» Your assignment:
Please list the features that Howard Reed says a retooled economics would have, according to the economics column below.

#### Provided passage

Just before Christmas, I wrote a column supporting the idea for some new thinking in economics. It caused quite a stir. Some economists liked it. Others hated it and rushed to their profession’s defence.

My piece said there was a need for a more plural approach to economics, with the need for a challenge to the dominant neo-classical school as a result of its egregious failure in 2008. The argument was that a bit of competition would do economics good.

If the latest edition of the magazine Prospect is anything to go by, a debate is now well under way. Howard Reed, an economist who has worked for two of the UK’s leading thinktanks, the Institute for Public Policy Research and the Institute for Fiscal Studies, says the malaise is so serious that a “deconomics” is needed that “decontaminates the discipline, deconstructs its theoretical heart, and rebuilds from first principles”.

Reed says a retooled economics would have four features. Firstly, recognition that there is no such thing as a value-free analysis of the economy. Neo-classical economics purports to be clean and pure but uses a cloak of ethical neutrality to make an an individualistic ethos the norm.
Secondly, he says too much economics is about how humans ought to behave rather than how they actually behave. Thirdly, economics needs to focus on the good life rather than on those areas most susceptible to analysis through 19th century linear mathematics. Finally, he calls for a more pluralistic approach. Economics should be learning from other disciplines rather than colonising them.

Prospect gave Diane Coyle, a Cambridge University economics professor, the right to reply to Reed’s piece and she does so with relish, calling it lamentable, a caricature and an ill-informed diatribe.

Most modern economics involves empirical testing, Coyle says, often using new sources of data. She rejects the idea that the profession is stuck in an ivory tower fiddling around with abstruse mathematics while ignoring the real world. Rather, it is “addressing questions of immediate importance and relevance to policymakers, citizens and businesses”.

Nor is it true that the discipline requires that people be rational, calculating automatons. “It very often has people interacting with each other rather than acting as atomistic individuals, despite Reed’s charge.”

Coyle accepts that macro-economics – the big picture stuff that involves looking at the economy in the round – is in a troubled state but says this is actually only a minority field.

The point that there are many economists doing interesting things in areas such as behavioural economics is a fair one, but Coyle is on shakier ground when she skates over the problems in macro-economics.

It was after all, macro-economists – the people working at the International Monetary Fund, the Federal Reserve, the European Central Bank, the Bank of England – that the public relied on to get things right a decade ago. All were blind to what was going on, and that had quite a lot to do with their “markets tend to know best” belief system.

Policy makers did not find the works of Hayek and Friedman particularly useful when a second great depression was looming. Instead, they turned, if only fleetingly, to Keynes’s general theory, which told them it would not be wise to wait for market forces to do their work.

Reed’s argument is not just that blind faith in neo-classical economics led to the crisis. Nor is it simply that the systemic failure of 2008 means there is a need for a root-and-branch rethink. It is also that mainstream economics has been serving the interests of the political right.

Some in the profession, particularly those who see themselves as progressives, appear to have trouble with this idea. That perhaps explains why they have been so rattled by even the teeniest bit of criticism.

########
#### Exercise data

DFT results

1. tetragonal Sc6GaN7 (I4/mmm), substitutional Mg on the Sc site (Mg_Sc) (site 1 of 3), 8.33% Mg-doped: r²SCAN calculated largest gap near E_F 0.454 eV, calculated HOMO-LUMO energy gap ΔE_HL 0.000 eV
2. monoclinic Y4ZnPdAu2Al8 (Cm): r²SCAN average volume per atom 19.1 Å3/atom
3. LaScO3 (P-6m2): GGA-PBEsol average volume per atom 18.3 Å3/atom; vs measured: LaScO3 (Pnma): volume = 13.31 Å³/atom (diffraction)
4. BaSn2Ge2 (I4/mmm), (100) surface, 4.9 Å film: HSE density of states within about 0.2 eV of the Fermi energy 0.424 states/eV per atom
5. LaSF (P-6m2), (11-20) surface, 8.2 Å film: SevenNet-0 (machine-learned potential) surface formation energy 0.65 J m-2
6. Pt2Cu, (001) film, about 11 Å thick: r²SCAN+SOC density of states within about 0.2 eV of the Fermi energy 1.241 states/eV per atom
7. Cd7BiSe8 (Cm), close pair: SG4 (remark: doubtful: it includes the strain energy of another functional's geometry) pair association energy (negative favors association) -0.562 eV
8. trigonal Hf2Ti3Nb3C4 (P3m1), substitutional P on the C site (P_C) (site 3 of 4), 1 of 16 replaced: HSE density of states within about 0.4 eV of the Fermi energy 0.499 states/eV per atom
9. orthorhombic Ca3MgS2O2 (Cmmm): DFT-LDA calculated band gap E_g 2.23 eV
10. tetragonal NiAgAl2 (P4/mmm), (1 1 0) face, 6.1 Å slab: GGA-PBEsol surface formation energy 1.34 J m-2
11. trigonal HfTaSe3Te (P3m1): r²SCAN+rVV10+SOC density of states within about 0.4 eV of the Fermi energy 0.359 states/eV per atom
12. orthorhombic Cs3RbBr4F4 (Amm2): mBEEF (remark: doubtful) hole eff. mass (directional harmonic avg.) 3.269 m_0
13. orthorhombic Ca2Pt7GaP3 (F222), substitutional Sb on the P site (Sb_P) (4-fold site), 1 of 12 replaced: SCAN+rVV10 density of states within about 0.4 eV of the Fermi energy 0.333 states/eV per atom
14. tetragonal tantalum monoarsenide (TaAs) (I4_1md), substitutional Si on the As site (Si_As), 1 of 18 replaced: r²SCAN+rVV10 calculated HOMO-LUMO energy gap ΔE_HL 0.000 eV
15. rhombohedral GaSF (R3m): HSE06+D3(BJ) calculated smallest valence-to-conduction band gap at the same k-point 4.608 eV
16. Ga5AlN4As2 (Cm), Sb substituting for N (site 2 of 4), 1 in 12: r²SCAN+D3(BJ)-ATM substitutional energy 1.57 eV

########

» Reply:
1. Recognition that there is no such thing as a value-free analysis of the economy.
2. Attention to how humans actually behave rather than how they ought to behave.
3. A focus on the good life rather than on the areas most susceptible to analysis through 19th-century linear mathematics.
4. A more pluralistic approach, with economics learning from other disciplines rather than colonizing them.